In order for an affirmative action policy to meet this standard, as stressed today by the court, it must be absolutely necessary to achieve diversity on campus.

But Justice Ruth Bader Ginsburg, the only justice dissenting from the decision, felt the lower court had faithfully applied the standard set out in Grutter. “I would not return this case for a second look,” she wrote, because “the university reached the reasonable, good-faith judgment that supposedly race-neutral initiatives were insufficient to achieve, in appropriate measure, the educational benefits of student body diversity.”

The Michigan case is being argued tomorrow by two different plaintiffs, in an unusual decision by the Supreme Court to allow two sides with radically different approaches to argue for the same outcome. The Coalition to Defend Affirmative Action, a Detroit-based group led by lawyer George Washington, who acknowledges a “militant” approach to preserve racial policies, is taking up half of the time, while the second group, made up of University of Michigan students and faculty, known by the lead plaintiff Chase Cantrell, is representing the more dispassionate approach.

The Coalition to Defend Affirmative Action wants a sweeping decision along the lines of the appeals court, arguing that Proposal 2 broadly deprives blacks, Latinos and other minorities of their rights. Washington told Reuters his group was trying to reach audiences beyond the marble-columned courthouse and he will be bringing several busloads of students with him from Detroit to stand as silent witnesses.

“I think (the justices) have to understand that people feel very, very passionately about their own futures and their children’s futures,” he said.

Mark Rosenbaum of the ACLU Foundation of Southern California, who will argue for the Cantrell plaintiffs, told Reuters he will not ask the court to focus on blacks or Latinos hurt by the amendment, but rather to focus on the inequality of the process itself.

For his part, Michigan solicitor general John Bursch, who will present the state’s side Tuesday, said he will argue that the state amendment does not present an advantage or disadvantage to any race in the admissions process.

“It prohibits making a racial classification in the first place,” he said.
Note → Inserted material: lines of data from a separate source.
DFT results

tetragonal CrPdAl2 [P4/mmm] was studied in r2SCAN, where its maximum ρλ over the transport axes equals 39.4 ×10⁻¹⁶ Ω m².
Within r2SCAN shifted to the HSE06 gap, monoclinic CuSe2O5 [P2_1/c] is found to have a n_∞ of 1.90, a clamped-ion dielectric permittivity ε(∞) of 3.63, a n(589 nm) of 1.95, a zero-frequency electronic birefringence Δn(0) of 0.080, a birefringence Δn at 589 nm of 0.087 and an Abbe value of 30.
trigonal BaScPuO6 [P-31c] was studied in r2SCAN, where its effective density of states in the valence band at room temperature equals 7.6e+19 per cm³, its energy separation to the next valence band of the same spin equals 0.09 eV and its energy offset to the valence-band maximum of the other spin channel equals 0.14 eV.
Within r2SCAN+rVV10, Ag2MgAlTe4 [I-4] is found to have an unscreened Drude plasma energy of 2.10 eV, a lowest-energy plasmon of 13.51 eV, an opaque-surface solar absorptance α_sol of 77 %, a light transmittance τ_v of a 10 nm layer of 87 %, a bandwidth of hyperbolic dispersion of 0.00 eV and an average interband contribution to Im(ε) in the 800–2500 nm range of 4.8.
triclinic C30H24N4O2 [P1] was studied in r2SCAN+rVV10, where its avg. Bader vol. (C) equals 10.1 Å^3, its avg. Bader vol. (H) equals 6.2 Å^3, its avg. Bader vol. (O) equals 17.5 Å^3 and its avg. Bader vol. (N) equals 13.7 Å^3.
monoclinic K2Na3GaBr6 [C2/m] was studied in HSE06, where its calculated band gap E_g equals 4.22 eV.
IrPtGa4 [I41/amd] was studied in r2SCAN, where its unscreened Drude plasma energy equals 6.51 eV, its lowest-energy plasmon equals 15.21 eV, its plasmonic quality factor −ε_1/ε_2 at 633 nm equals 2.1, its opaque-surface solar absorptance α_sol equals 26 %, its light transmittance τ_v of a 10 nm layer equals 49 % and its bandwidth of hyperbolic dispersion equals 0.00 eV.
Within r2SCAN, orthorhombic RhIr3ZnB3 [Pmmm] is found to have an imaginary dielectric function ε_2 (interband only) at 3 eV of 15 and an imaginary dielectric function ε_2 (interband only) at 5 eV of 11.
tetragonal SrZn2Ga2 [I4/mmm] was studied in r2SCAN, where its absolute value of the nuclear quadrupole coupling constant of zinc equals 4.34 MHz, its highest-frequency Zn NQR line equals 1.30 MHz, its V_zz at the Ga nucleus equals -5.42 ×10²¹ V/m², its EFG asymmetry (Ga) equals 0.00, its absolute value of the nuclear quadrupole coupling constant of gallium equals 22.4 MHz and its highest-frequency Ga NQR line equals 11.2 MHz.
Within r2SCAN, AlPO4-31 [R-3] is found to have a 3p orbital population per Al atom (occupied states) of 0.7, a centre of gravity of the occupied Al 3p states with respect to the top of the valence band of -4.29 eV, a 3p orbital population per P atom (occupied states) of 1.1, a centre of gravity of the occupied P 3p states with respect to the top of the valence band of -5.09 eV, a 2p orbital population per O atom (occupied states) of 5.1 and a centre of gravity of the occupied O 2p states with respect to the top of the valence band of -2.60 eV.
Within r2SCAN, monoclinic V2Ni5Pt5 [C2/m] is found to have a μ_V of -0.77 μB.
monoclinic Ba2Au2Ga [C2/m] was studied in r2SCAN, where its CIE 1976 lightness equals 81, its colour parameter a* equals -1, its b* equals 14 and its CIELAB chroma C* equals 14.
orthorhombic ScNbRh2Bi2 [Pmn2_1] was studied in r2SCAN, where its stiffness matrix element C44 equals 53.5 GPa, its stiffness matrix element C55 equals 52.5 GPa and its stiffness matrix element C66 equals 51.6 GPa.
La2Ru3RhGe4 [P-4m2] was studied in r2SCAN, where its optical reflectivity R at 450 nm equals 39 %, its optical reflectivity R at 550 nm equals 49 %, its optical reflectivity R at 633 nm equals 46 % and its optical reflectivity R at 650 nm equals 46 %.
Within r2SCAN, trigonal Ni2Ga2Ge [P-3m1] is found to have a ħω_p of 5.08 eV, a root-mean-square Fermi velocity of 6.95 ×10⁵ m/s, a λ × ρ_0 of 14.1 ×10⁻¹⁶ Ω m², a ħω_p,min of 3.81 eV, a largest intraband plasma frequency of 5.60 eV and a resistivity × MFP along the best axis of 12.0 ×10⁻¹⁶ Ω m².
rhombohedral GeF3 [R-3] was studied in r2SCAN, where its atomic volume equals 13.6 Å^3/atom.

On the campus of the University of Michigan, Los Angeles native Arden Shore, a white junior studying film, told Al-Jazeera America that affirmative action is necessary so that students can be exposed to people of varying backgrounds.

“A school needs diversity to foster an equal playing field for students,” said Shore, 19.

She went on, “How can you learn what it’s like to be in someone else’s shoes if you’re just surrounded by a bunch of rich, entitled white kids?”